# TASK:
Please repeat the lines below exactly. Begin with the line containing "13. the reaction" and go on through the line containing "17. the reaction".

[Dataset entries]
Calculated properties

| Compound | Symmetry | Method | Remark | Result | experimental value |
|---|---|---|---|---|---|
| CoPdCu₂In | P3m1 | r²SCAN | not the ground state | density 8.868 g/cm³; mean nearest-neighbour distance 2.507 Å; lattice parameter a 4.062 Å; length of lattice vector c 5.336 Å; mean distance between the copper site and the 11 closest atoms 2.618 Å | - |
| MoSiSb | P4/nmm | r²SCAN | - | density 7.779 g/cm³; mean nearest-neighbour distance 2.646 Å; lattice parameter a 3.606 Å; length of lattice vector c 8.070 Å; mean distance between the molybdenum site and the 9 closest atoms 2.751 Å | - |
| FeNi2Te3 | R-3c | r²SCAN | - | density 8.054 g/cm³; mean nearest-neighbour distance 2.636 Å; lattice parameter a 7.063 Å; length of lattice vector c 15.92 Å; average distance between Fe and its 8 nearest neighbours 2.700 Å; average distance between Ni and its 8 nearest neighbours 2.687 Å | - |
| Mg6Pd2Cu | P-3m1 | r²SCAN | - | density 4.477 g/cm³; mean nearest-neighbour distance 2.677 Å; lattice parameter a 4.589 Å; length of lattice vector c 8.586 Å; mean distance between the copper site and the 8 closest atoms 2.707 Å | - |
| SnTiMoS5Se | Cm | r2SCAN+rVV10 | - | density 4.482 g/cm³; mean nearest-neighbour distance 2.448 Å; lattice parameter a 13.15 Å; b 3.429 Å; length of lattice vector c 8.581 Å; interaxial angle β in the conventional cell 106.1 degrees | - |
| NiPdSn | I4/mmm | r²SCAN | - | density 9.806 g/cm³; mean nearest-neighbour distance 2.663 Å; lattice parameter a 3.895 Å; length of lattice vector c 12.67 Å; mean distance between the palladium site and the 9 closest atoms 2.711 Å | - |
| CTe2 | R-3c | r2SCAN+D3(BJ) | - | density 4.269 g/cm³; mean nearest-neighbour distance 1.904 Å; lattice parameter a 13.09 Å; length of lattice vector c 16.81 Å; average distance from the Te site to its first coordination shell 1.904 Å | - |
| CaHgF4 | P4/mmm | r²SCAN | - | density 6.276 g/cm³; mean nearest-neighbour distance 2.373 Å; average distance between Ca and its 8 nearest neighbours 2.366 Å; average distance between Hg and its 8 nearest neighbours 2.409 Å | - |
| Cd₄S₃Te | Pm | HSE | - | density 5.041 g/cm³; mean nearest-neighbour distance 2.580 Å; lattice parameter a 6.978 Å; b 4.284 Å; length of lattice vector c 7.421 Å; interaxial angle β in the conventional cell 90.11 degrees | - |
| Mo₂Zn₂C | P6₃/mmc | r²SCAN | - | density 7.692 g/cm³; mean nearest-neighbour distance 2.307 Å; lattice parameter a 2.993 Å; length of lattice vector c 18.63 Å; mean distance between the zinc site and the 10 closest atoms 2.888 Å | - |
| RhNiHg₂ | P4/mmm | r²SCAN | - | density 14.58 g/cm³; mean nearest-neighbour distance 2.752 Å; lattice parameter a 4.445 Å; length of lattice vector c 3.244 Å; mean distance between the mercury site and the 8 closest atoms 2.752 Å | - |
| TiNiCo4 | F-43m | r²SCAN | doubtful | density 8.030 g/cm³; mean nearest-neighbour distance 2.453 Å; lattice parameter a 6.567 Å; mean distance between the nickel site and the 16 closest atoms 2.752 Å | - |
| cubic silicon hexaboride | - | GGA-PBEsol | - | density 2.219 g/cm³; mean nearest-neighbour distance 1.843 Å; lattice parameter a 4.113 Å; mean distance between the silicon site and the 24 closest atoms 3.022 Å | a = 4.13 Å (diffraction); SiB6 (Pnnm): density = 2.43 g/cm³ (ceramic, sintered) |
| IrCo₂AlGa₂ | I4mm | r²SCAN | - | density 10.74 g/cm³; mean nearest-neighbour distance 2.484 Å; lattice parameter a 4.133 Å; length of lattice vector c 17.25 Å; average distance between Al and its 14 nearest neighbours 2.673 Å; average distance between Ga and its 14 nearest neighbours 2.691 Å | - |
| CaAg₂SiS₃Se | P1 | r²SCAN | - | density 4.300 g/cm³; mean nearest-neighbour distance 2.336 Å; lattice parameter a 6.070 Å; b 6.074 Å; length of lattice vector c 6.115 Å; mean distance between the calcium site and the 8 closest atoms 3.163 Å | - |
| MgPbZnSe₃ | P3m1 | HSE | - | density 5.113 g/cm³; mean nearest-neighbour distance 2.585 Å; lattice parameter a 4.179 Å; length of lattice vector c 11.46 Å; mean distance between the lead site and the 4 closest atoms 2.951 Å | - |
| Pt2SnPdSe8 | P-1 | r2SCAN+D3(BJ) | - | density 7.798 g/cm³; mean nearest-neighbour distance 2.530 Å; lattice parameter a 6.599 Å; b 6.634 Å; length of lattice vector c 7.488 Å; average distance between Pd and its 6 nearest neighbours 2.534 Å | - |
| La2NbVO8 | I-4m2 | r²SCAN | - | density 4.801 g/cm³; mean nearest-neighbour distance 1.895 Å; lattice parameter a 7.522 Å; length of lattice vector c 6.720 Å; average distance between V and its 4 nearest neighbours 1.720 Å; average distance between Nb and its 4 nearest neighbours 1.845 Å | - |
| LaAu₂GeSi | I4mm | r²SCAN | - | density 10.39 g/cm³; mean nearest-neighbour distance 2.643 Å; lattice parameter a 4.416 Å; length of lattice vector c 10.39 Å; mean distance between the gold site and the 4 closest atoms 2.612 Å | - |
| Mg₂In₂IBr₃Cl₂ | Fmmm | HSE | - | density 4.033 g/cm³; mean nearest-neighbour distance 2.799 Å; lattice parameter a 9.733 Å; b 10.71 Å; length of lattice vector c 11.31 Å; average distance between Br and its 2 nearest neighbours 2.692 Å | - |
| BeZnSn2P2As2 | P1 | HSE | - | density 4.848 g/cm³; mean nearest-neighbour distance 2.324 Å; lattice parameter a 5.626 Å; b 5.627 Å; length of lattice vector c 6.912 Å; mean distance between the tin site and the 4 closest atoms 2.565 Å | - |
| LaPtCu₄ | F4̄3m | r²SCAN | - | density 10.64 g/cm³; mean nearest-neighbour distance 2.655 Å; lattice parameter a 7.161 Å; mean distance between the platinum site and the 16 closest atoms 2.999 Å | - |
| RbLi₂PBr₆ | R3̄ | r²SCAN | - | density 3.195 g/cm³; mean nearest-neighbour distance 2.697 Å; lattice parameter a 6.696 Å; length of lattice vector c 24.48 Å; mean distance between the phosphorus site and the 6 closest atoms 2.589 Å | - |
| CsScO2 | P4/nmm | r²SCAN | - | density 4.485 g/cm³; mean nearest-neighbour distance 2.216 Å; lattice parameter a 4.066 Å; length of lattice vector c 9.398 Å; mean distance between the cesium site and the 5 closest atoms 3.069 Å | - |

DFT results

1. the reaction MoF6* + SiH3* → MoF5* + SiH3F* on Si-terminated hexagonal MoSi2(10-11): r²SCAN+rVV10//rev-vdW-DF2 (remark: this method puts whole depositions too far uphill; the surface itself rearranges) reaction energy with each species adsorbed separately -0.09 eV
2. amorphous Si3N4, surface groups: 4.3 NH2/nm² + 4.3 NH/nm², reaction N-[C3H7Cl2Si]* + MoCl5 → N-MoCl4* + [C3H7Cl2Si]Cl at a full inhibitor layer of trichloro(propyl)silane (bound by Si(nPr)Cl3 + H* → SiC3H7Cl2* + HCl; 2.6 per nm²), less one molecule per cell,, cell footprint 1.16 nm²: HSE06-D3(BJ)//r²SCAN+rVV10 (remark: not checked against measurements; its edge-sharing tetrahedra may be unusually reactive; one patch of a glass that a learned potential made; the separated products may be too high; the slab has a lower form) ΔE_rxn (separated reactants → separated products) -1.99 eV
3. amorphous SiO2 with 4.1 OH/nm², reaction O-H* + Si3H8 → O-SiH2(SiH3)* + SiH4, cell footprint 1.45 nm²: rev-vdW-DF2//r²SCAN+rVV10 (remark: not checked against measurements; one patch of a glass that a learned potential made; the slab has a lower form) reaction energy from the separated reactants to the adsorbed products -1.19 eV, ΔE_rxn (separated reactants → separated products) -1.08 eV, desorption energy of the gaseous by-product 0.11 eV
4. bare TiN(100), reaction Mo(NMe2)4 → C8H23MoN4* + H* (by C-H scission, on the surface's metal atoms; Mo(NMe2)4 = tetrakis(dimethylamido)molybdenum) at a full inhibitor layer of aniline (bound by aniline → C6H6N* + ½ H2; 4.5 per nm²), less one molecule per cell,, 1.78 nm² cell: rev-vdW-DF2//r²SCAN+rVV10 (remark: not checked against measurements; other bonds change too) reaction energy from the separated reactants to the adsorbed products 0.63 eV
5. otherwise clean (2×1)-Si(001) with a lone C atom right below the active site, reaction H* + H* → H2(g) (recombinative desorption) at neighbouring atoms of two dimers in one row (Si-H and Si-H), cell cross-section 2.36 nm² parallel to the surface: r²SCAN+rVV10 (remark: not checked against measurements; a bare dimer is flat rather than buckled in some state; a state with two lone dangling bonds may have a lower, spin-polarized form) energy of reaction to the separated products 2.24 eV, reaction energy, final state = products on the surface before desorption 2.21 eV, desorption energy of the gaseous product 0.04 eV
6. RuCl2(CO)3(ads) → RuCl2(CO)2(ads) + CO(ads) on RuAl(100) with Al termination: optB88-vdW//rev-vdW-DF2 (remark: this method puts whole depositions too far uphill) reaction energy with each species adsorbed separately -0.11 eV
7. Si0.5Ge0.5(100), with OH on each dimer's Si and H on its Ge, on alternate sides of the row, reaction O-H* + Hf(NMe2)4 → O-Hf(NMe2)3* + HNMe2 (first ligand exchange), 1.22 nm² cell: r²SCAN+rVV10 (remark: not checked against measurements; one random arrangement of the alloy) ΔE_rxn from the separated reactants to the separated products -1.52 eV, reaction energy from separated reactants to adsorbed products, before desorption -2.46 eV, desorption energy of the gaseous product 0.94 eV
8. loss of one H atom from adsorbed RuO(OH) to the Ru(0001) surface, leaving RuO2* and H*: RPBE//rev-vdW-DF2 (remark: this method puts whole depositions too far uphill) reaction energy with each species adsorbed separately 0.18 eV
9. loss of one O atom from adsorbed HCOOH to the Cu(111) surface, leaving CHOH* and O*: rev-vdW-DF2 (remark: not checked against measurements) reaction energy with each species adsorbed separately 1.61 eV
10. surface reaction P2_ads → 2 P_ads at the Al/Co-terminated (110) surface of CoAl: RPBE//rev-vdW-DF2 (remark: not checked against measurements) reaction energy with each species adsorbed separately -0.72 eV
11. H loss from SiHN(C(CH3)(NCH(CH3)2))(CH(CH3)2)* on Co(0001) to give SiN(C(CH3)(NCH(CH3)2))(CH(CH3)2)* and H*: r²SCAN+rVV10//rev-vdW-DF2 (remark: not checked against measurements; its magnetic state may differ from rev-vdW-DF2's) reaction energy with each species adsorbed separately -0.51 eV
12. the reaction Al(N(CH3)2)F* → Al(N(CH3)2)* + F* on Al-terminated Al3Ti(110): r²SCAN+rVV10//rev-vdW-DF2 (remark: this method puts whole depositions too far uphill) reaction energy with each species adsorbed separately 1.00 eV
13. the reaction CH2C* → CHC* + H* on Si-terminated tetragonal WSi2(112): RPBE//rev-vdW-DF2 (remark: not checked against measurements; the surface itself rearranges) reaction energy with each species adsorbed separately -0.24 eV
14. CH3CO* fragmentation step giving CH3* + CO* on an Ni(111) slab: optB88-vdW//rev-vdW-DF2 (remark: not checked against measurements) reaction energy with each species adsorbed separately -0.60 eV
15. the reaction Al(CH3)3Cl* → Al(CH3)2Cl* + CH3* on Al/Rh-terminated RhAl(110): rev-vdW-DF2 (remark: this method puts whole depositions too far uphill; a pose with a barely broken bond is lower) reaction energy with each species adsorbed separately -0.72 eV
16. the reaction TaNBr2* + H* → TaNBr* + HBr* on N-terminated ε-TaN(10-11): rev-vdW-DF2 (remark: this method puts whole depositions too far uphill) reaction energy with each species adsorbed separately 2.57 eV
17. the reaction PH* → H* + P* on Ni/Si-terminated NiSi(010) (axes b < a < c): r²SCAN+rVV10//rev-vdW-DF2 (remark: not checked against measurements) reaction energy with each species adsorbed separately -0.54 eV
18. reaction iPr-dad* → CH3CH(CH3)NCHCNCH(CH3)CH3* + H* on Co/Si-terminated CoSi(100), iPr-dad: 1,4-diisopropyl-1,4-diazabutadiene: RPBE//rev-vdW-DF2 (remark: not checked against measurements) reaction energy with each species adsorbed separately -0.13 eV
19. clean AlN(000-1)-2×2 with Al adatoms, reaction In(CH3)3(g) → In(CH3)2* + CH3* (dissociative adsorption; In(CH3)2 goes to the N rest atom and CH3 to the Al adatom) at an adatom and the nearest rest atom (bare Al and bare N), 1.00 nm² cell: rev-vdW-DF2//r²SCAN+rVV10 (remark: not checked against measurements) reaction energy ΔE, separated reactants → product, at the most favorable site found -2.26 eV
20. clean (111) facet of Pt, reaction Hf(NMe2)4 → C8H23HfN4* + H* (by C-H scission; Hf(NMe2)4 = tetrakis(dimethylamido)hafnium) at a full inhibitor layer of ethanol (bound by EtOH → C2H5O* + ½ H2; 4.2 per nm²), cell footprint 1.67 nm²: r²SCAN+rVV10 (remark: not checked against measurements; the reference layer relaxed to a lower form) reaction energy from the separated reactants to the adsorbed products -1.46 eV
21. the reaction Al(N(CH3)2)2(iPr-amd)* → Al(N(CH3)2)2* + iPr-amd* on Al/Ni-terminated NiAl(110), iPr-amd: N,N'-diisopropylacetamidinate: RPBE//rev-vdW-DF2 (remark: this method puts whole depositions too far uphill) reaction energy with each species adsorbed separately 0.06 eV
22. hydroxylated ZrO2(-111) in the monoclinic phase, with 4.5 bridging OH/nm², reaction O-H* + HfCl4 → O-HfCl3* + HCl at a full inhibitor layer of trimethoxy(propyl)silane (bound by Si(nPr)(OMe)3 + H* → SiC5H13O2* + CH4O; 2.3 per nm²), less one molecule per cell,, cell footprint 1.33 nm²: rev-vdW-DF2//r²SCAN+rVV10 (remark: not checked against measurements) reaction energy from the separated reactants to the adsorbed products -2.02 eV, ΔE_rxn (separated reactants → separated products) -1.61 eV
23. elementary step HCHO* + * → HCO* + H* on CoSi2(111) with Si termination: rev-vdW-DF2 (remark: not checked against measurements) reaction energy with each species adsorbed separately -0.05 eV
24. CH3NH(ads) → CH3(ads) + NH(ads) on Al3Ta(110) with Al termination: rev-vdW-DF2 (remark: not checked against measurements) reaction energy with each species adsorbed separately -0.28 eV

# OUTPUT OF THE EXERCISE:
13. the reaction CH2C* → CHC* + H* on Si-terminated tetragonal WSi2(112): RPBE//rev-vdW-DF2 (remark: not checked against measurements; the surface itself rearranges) reaction energy with each species adsorbed separately -0.24 eV
14. CH3CO* fragmentation step giving CH3* + CO* on an Ni(111) slab: optB88-vdW//rev-vdW-DF2 (remark: not checked against measurements) reaction energy with each species adsorbed separately -0.60 eV
15. the reaction Al(CH3)3Cl* → Al(CH3)2Cl* + CH3* on Al/Rh-terminated RhAl(110): rev-vdW-DF2 (remark: this method puts whole depositions too far uphill; a pose with a barely broken bond is lower) reaction energy with each species adsorbed separately -0.72 eV
16. the reaction TaNBr2* + H* → TaNBr* + HBr* on N-terminated ε-TaN(10-11): rev-vdW-DF2 (remark: this method puts whole depositions too far uphill) reaction energy with each species adsorbed separately 2.57 eV
17. the reaction PH* → H* + P* on Ni/Si-terminated NiSi(010) (axes b < a < c): r²SCAN+rVV10//rev-vdW-DF2 (remark: not checked against measurements) reaction energy with each species adsorbed separately -0.54 eV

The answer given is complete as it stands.